SemisupervisedTrainingMixin.shap_adata_predict(X)[source]#: SHAP Operator (gives soft predictions gives data X)

SemisupervisedTrainingMixin.shap_predict(adata=None, indices=None, shap_args=None)[source]#: Run SHAP interpreter for a trained model and gives back shap values

SemisupervisedTrainingMixin.train(max_epochs=None, n_samples_per_label=None, check_val_every_n_epoch=None, train_size=0.9, validation_size=None, shuffle_set_split=True, batch_size=128, accelerator='auto', devices='auto', adversarial_classifier=None, datasplitter_kwargs=None, plan_config=None, plan_kwargs=None, datamodule=None, trainer_config=None, **trainer_kwargs)[source]#

Train the model.

Parameters:

max_epochs (int | None (default: None)) – Number of passes through the dataset for semisupervised training.
n_samples_per_label (float | None (default: None)) – Number of subsamples for each label class to sample per epoch.
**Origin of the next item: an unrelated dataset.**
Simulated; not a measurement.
{"film": "amorphous In–Ga oxide (In:Ga = 1:1)", "defect": "two H in an oxygen vacancy", "series": "Pairs of H in oxygen vacancies in amorphous In–Ga oxide (In:Ga = 1:1), from site to site", "method": "Plane-wave PAW DFT in our DFT code, at the one k-point (¼, ¼, ¼) and at the film's own fixed lattice. r²SCAN found the structures, with the middle of a smooth cutoff at 330 eV in the searches and then at 540 eV. HSE06, DD-PBE0 and HISS are single points at those structures, at 510 eV. DD-PBE0 has 1/ε∞ = 0.275 of exact exchange, by the film's calculated ε∞, and HISS is a double range-separated hybrid. An even number of electrons was relaxed without spin, and then tested for a lower magnetic state in r²SCAN, but in the hybrids only at saddles with a narrow gap. \"HSE06, relaxed\" is no single point, but has each structure converged again in HSE06. At each charge DFT relaxed starting structures about the site, and for a full shell that stayed there a learned potential proposed more. The lowest form at the site was taken, which needn't be the lowest in the cell. Where hops were searched, it then settled, step by step, into any lower minimum that it reaches, with its electrons kept, over less than 0.2 eV or before any hop, and values are for the settled form unless they say otherwise. At charge 0 only forms with both H on metals were searched, and others may lie lower. At +2, which was searched less widely, the pair is H₂, or one H on metal with a hydroxyl near it. A hop moves an O or H by over 1.5 Å to another site, or changes what an H is bonded to. It keeps any trapped electrons all the way, and in r²SCAN has a barrier back of at least 0.15 eV. Its barrier is r²SCAN's highest saddle over the start, with no zero-point energy or correction for images. Where it has several, another may be higher in a hybrid or with its zero-point energy, and so slower. Its end may fall further. A single hop may be undone, so these aren't the activation energies of diffusion. Climbing-image nudged elastic bands (NEBs) ran towards the likeliest neighbouring minima. A saddle was sought at each hump, and any that converged was relaxed down both sides, until saddles, or NEBs with no hump, joined the two ends. The lowest hops found are given, with each sort of end in turn. Rates are from harmonic transition-state theory with quantum modes, times Skodje and Truhlar's tunnelling factor for a parabolic barrier. A prefactor is the rate over exp(−barrier/kT), so it includes the zero-point energy, which the barrier leaves out. Every method's rate has r²SCAN's prefactor, in which any other mode within 15 cm⁻¹ of zero counts as 15. The modes are the whole cell's, at the lower cutoff. Structures and charges are r²SCAN's. In, Ga and Zn count as bonded to O within 2.65, 2.35 and 2.5 Å, and to H within 2.45, 2.2 and 2.25. A bond to O is broken or made if it passes that by 0.15 Å on both sides. Coordinates are in Å from the O, the vacant site, the H or the middle of two H.", "film's_making": "The film is modelled by 8 cubic, periodic and stoichiometric cells of 180 atoms, with no surface and no hydrogen of their own. A learned potential cooled each from a melt, at 10 K/ps from 1,900 to 700 K, at no pressure. r²SCAN relaxed the cells to zero pressure, though a cube keeps a shear stress of about 1 GPa, and aged them: it put a vacancy (neutral, and +2) or a proton at each O, or a hydride beside each metal atom, relaxed, undid that and relaxed again, and kept any form that was over 0.04 eV lower with no O–O or metal–metal bond. A wider search can still find lower ones. A sputtered or ALD film isn't made so, and its structure may differ.", "known_errors": "At 34 sites r²SCAN's search was repeated with twice the effort and another seed. Of their 50 lowest barriers, 37 stayed within 0.05 eV. The rest moved by a median of 24%, and three several-fold, mostly as the defect began in another form. At the full cutoff and with opposite finite differences, 12 hops' r²SCAN prefactors moved by 0.08 of a decade (root mean square; 20%), but the harmonic approximation itself wasn't tested. Converged again in cells eight times as large, in r²SCAN at the lower cutoff, 61 barriers moved by 0.10 eV (root mean square; 12% of their mean), and most where the defect rearranges the film widely. Nine more had saddles whose filled level lay over r²SCAN's conduction edge or within 0.3 eV of it, and at least four of those ionised. Even with their electrons kept at the defect, the nine fell by 25% on average (17% in HSE06 at those structures), and two by over 75%. At the same structures, 31 r²SCAN barriers differed in VASP by 0.05 eV (root mean square; 6%). Against the RPA at the same structures, 36 barriers of defects with H were on average 12% lower in r²SCAN, and 7 to 8% in HSE06 and DD-PBE0, while HISS's scattered by 12%. For 24 of bare vacancies, the root mean square difference was 5% in HSE06 and DD-PBE0, 10% in r²SCAN and 14% in HISS.", "lab_check": "We found no measured barrier or rate that is known to be this defect's, so these values are unchecked. Models of films' anneals and transistors' drift that were built on like calculations have missed their tests against measurements.", "cell": {"atoms": "In36 Ga36 O108", "side_Å": 13.16, "film's_density_g/cm³": 6.02}, "site": "cell 8, site 73 (In2Ga), an O that was chosen at random, apart from its cell's others", "charges": [{"charge": "0", "start": {"vacant_O_site_in_the_perfect_film": {"its_metals_(and_how_many_O_each_has)": "Ga at 1.83 Å (4 O), In at 2.11 Å (5 O), In at 2.16 Å (6 O)", "Bader_charge_e": -1.28, "electron's_potential_energy_over_the_mean_at_O_eV": -0.16}, "hydrogen_is": "two H on metals", "hydrogen": [{"nearest_O_Å": 2.522, "its_metals": "Ga at 1.63 Å (4 O), In at 2.06 Å (5 O)", "other_H_Å": 2.402, "Bader_charge_e": -0.45}, {"nearest_O_Å": 2.601, "its_metals": "In at 1.73 Å (4 O)", "other_H_Å": 2.402, "Bader_charge_e": -0.37}]}, "search": "31 relaxations at neighbouring places, 17 NEBs and 22 saddles", "ionising": "It can give electrons to the conduction band, as it becomes one H on metal and a hydroxyl. In r²SCAN the lowest such way found has its top 2.41 eV over the start. That is only an upper bound, and has no rate, since the band lies well over its true edge at this k-point.", "hops": [{"hop": "from two H on metals to one H on metal and a hydroxyl", "saddles_on_the_way": 1, "H_moves_Å": [2.53, 0.1], "film's_change": {"furthest_move": "O by 0.64 Å", "move_over_0.5_Å": "1 O", "bonds_broken": "1 In–O and 1 Ga–O"}, "saddle": {"its_unstable_mode_moves_most": "H", "hydrogen": [{"nearest_O_Å": 1.409, "next_O_Å": 2.62, "between_those_O_Å": 3.09, "nearest_O's_metals": "In at 2.18 Å (6 O), In at 2.19 Å (4 O), In at 2.56 Å (5 O)", "its_metals": "Ga at 1.66 Å (3 O), In at 2.34 Å (4 O)", "other_H_Å": 2.686, "Bader_charge_e": -0.05}, {"nearest_O_Å": 2.662, "its_metals": "In at 1.72 Å (4 O)", "other_H_Å": 2.686, "Bader_charge_e": -0.37}], "atoms_within_3.5_Å_of_the_moving_H_xyz": "H 0.00 0.00 0.00; O 0.87 -1.05 -0.34; Ga -0.12 0.81 1.44; In 1.03 0.26 -2.09; O -0.30 -0.72 2.49; In -2.37 0.62 -0.96; O -2.17 -1.55 -0.16; In -0.77 -2.26 1.22; H 0.40 1.86 -1.90; O 1.83 0.78 1.82; O -1.36 -0.32 -2.56; In 2.83 -0.88 0.58; O -0.90 1.89 2.71; O -2.97 1.57 0.78", "imaginary_wavenumber_cm⁻¹": 1198}, "end": {"hydrogen_is": "one H on metal and a hydroxyl", "hydrogen": [{"nearest_O_Å": 0.969, "next_O_Å": 2.0, "between_those_O_Å": 2.93, "nearest_O's_metals": "In at 2.16 Å (6 O), In at 2.20 Å (4 O)", "other_H_Å": 3.618, "Bader_charge_e": 0.54}, {"nearest_O_Å": 2.658, "its_metals": "In at 1.72 Å (4 O)", "other_H_Å": 3.618, "Bader_charge_e": -0.36}], "trapped_electrons": {"of_the_highest_filled_level": "Ga with 3 O has 26% (and gains 0.79 e), In with 5 O has 14% (and gains 0.39 e)", "closest_of_those_metals": "Ga–In at 2.80 Å, against 3.40 in the perfect film"}}, "end_over_the_start_eV": {"r²SCAN": 0.47, "HSE06": 0.42, "DD-PBE0": 0.44, "HISS": 0.56, "HSE06, relaxed": 0.42}, "barrier_eV": {"r²SCAN": 1.27, "HSE06": 1.32, "DD-PBE0": 1.35, "HISS": 1.47, "HSE06, relaxed": 1.32}, "barrier's_range_across_methods": {"eV": 0.2, "percent_of_their_mean": 15}, "zero-point_change_eV": -0.05, "rates": {"100 °C": {"prefactor_THz": 170.0, "log10_of_the_rate_per_second": {"r²SCAN": -2.9, "HSE06": -3.6, "DD-PBE0": -4.0, "HISS": -5.6, "HSE06, relaxed": -3.5}, "range_in_decades": 2.7, "H's_rate_over_D's": 3.0}, "250 °C": {"prefactor_THz": 77.0, "log10_of_the_rate_per_second": {"r²SCAN": 1.6, "HSE06": 1.2, "DD-PBE0": 0.9, "HISS": -0.3, "HSE06, relaxed": 1.2}, "range_in_decades": 1.9, "H's_rate_over_D's": 2.0}, "400 °C": {"prefactor_THz": 57.0, "log10_of_the_rate_per_second": {"r²SCAN": 4.2, "HSE06": 3.9, "DD-PBE0": 3.6, "HISS": 2.8, "HSE06, relaxed": 3.9}, "range_in_decades": 1.5, "H's_rate_over_D's": 1.7}}}, {"hop": "from two H on metals to H₂", "saddles_on_the_way": 1, "H_moves_Å": [2.26, 0.59], "film's_change": {"furthest_move": "O by 1.04 Å", "move_over_0.5_Å": "1 O and 1 In", "bonds_broken": "1 Ga–O", "bonds_made": "1 In–O"}, "saddle": {"its_unstable_mode_moves_most": "H", "hydrogen": [{"nearest_O_Å": 2.839, "its_metals": "Ga at 2.08 Å (3 O), In at 2.25 Å (4 O)", "other_H_Å": 0.928, "Bader_charge_e": -0.01}, {"nearest_O_Å": 2.69, "its_metals": "In at 1.95 Å (4 O)", "other_H_Å": 0.928, "Bader_charge_e": -0.26}], "atoms_within_3.5_Å_of_the_moving_H_xyz": "H 0.00 0.00 0.00; H 0.40 0.25 -0.80; Ga -0.07 -0.78 1.93; In 1.07 -1.51 -1.28; In -2.28 -0.90 -0.17; O 2.13 1.73 0.72; O -1.18 -1.81 -1.84; O 0.94 -2.67 0.47; O -2.18 1.11 -1.57; O -0.47 2.72 1.16; O 1.87 -0.76 2.43; O 2.94 -0.52 -1.22; In -1.58 2.88 -0.57; Ga 3.02 1.23 -0.80; O -3.06 0.12 1.49; O -0.83 0.32 3.29", "imaginary_wavenumber_cm⁻¹": 655}, "end": {"hydrogen_is": "H₂", "hydrogen": [{"nearest_O_Å": 2.33, "other_H_Å": 0.749, "Bader_charge_e": 0.0}, {"nearest_O_Å": 2.35, "other_H_Å": 0.749, "Bader_charge_e": -0.04}], "trapped_electrons": {"of_the_highest_filled_level": "Ga with 3 O has 24% (and gains 0.76 e), In with 4 O has 12% (and gains 0.38 e)", "closest_of_those_metals": "Ga–In at 2.92 Å, against 3.33 in the perfect film"}}, "end_over_the_start_eV": {"r²SCAN": 0.6, "HSE06": 0.73, "DD-PBE0": 0.78, "HISS": 1.02, "HSE06, relaxed": 0.74}, "barrier_eV": {"r²SCAN": 1.39, "HSE06": 1.52, "DD-PBE0": 1.58, "HISS": 1.77, "HSE06, relaxed": 1.53}, "barrier's_range_across_methods": {"eV": 0.38, "percent_of_their_mean": 24}, "zero-point_change_eV": -0.08, "rates": {"100 °C": {"prefactor_THz": 190.0, "log10_of_the_rate_per_second": {"r²SCAN": -4.5, "HSE06": -6.3, "DD-PBE0": -7.0, "HISS": -9.6, "HSE06, relaxed": -6.4}, "range_in_decades": 5.1, "H's_rate_over_D's": 1.8}, "250 °C": {"prefactor_THz": 120.0, "log10_of_the_rate_per_second": {"r²SCAN": 0.6, "HSE06": -0.6, "DD-PBE0": -1.1, "HISS": -3.0, "HSE06, relaxed": -0.6}, "range_in_decades": 3.6, "H's_rate_over_D's": 1.6}, "400 °C": {"prefactor_THz": 95.0, "log10_of_the_rate_per_second": {"r²SCAN": 3.5, "HSE06": 2.6, "DD-PBE0": 2.2, "HISS": 0.7, "HSE06, relaxed": 2.5}, "range_in_decades": 2.8, "H's_rate_over_D's": 1.5}}}, {"hop": "H moves among the metals", "saddles_on_the_way": 1, "H_moves_Å": [0.3, 3.05], "film's_change": {"furthest_move": "O by 1.31 Å", "move_over_0.5_Å": "5 O and 2 In", "bonds_broken": "1 In–O and 3 Ga–O", "bonds_made": "1 In–O and 1 Ga–O"}, "saddle": {"its_unstable_mode_moves_most": "H", "hydrogen": [{"nearest_O_Å": 2.372, "its_metals": "Ga at 1.70 Å (4 O), In at 1.92 Å (5 O)", "other_H_Å": 3.788, "Bader_charge_e": -0.45}, {"nearest_O_Å": 2.244, "its_metals": "Ga at 1.61 Å (3 O), In at 2.24 Å (5 O)", "other_H_Å": 3.788, "Bader_charge_e": -0.44}], "atoms_within_3.5_Å_of_the_moving_H_xyz": "H 0.00 0.00 0.00; Ga -0.02 1.52 -0.52; In -0.39 -2.18 0.38; O -1.39 -1.15 -1.33; Ga 1.71 0.16 1.45; O 1.61 1.73 0.40; O 1.63 -1.55 0.85; O -1.85 1.76 -0.11; Ga -2.72 0.15 -1.09; O 0.70 0.52 2.97; O -0.15 2.82 -1.81", "imaginary_wavenumber_cm⁻¹": 206}, "end": {"hydrogen_is": "two H on metals", "hydrogen": [{"nearest_O_Å": 2.438, "its_metals": "Ga at 1.69 Å (4 O), In at 2.04 Å (5 O)", "other_H_Å": 5.281, "Bader_charge_e": -0.47}, {"nearest_O_Å": 2.383, "its_metals": "Ga at 1.53 Å (3 O)", "other_H_Å": 5.281, "Bader_charge_e": -0.38}]}, "end_over_the_start_eV": {"r²SCAN": 0.8, "HSE06": 0.82, "DD-PBE0": 0.82, "HISS": 0.73, "HSE06, relaxed": 0.83}, "barrier_eV": {"r²SCAN": 1.56, "HSE06": 1.65, "DD-PBE0": 1.68, "HISS": 1.77, "HSE06, relaxed": 1.65}, "barrier's_range_across_methods": {"eV": 0.21, "percent_of_their_mean": 12}, "zero-point_change_eV": -0.03, "rates": {"100 °C": {"prefactor_THz": 16.0, "log10_of_the_rate_per_second": {"r²SCAN": -7.9, "HSE06": -9.1, "DD-PBE0": -9.5, "HISS": -10.7, "HSE06, relaxed": -9.1}, "range_in_decades": 2.8, "H's_rate_over_D's": 1.1}, "250 °C": {"prefactor_THz": 15.0, "log10_of_the_rate_per_second": {"r²SCAN": -1.8, "HSE06": -2.7, "DD-PBE0": -3.0, "HISS": -3.8, "HSE06, relaxed": -2.7}, "range_in_decades": 2.0, "H's_rate_over_D's": 1.1}, "400 °C": {"prefactor_THz": 15.0, "log10_of_the_rate_per_second": {"r²SCAN": 1.5, "HSE06": 0.8, "DD-PBE0": 0.6, "HISS": -0.1, "HSE06, relaxed": 0.8}, "range_in_decades": 1.6, "H's_rate_over_D's": 1.1}}}]}], "note_on_the_runs": "A run of rough relaxations has up to four, with the time of all and the steps of the longest.", "run_times": ["rough r²SCAN relaxations of a search, in our DFT code, 8 runs (181 atoms): 388 to 598 s each on 8 vCPUs (AMD EPYC).", "rough r²SCAN bands, with their saddles and descents, in our DFT code, 17 runs (181 atoms): 423 to 2,369 s each on 8 vCPUs (AMD EPYC).", "r²SCAN saddle search and single point, in our DFT code, 4 runs (181 atoms): 325 to 438 s each on 8 vCPUs (AMD EPYC).", "single points in HSE06, DD-PBE0, HISS, with the search for lower states, in our DFT code, 6 runs (181 atoms): 39 to 113 s each on one H200.", "HSE06 saddle search and single point, in our DFT code, 3 runs (181 atoms): 28 to 39 s each on one H200.", "r²SCAN relaxation and single point, in our DFT code, 3 runs (181 atoms): 281 to 304 s each on 8 vCPUs (AMD EPYC, Intel Xeon).", "HSE06 relaxation and single point, in our DFT code, 3 runs (181 atoms): 23 to 31 s each on one H200.", "the whole cell's rough r²SCAN force constants, by finite differences, in our DFT code, 4 runs (181 atoms): 183 to 226 s each on one H200."]}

By default, there is no label subsampling.
check_val_every_n_epoch (int | None (default: None)) – Frequency with which metrics are computed on the data for the validation set for both the unsupervised and semisupervised trainers. If you’d like a different frequency for the semisupervised trainer, set check_val_every_n_epoch in semisupervised_train_kwargs.
train_size (float (default: 0.9)) – Size of the training set in the range [0.0, 1.0].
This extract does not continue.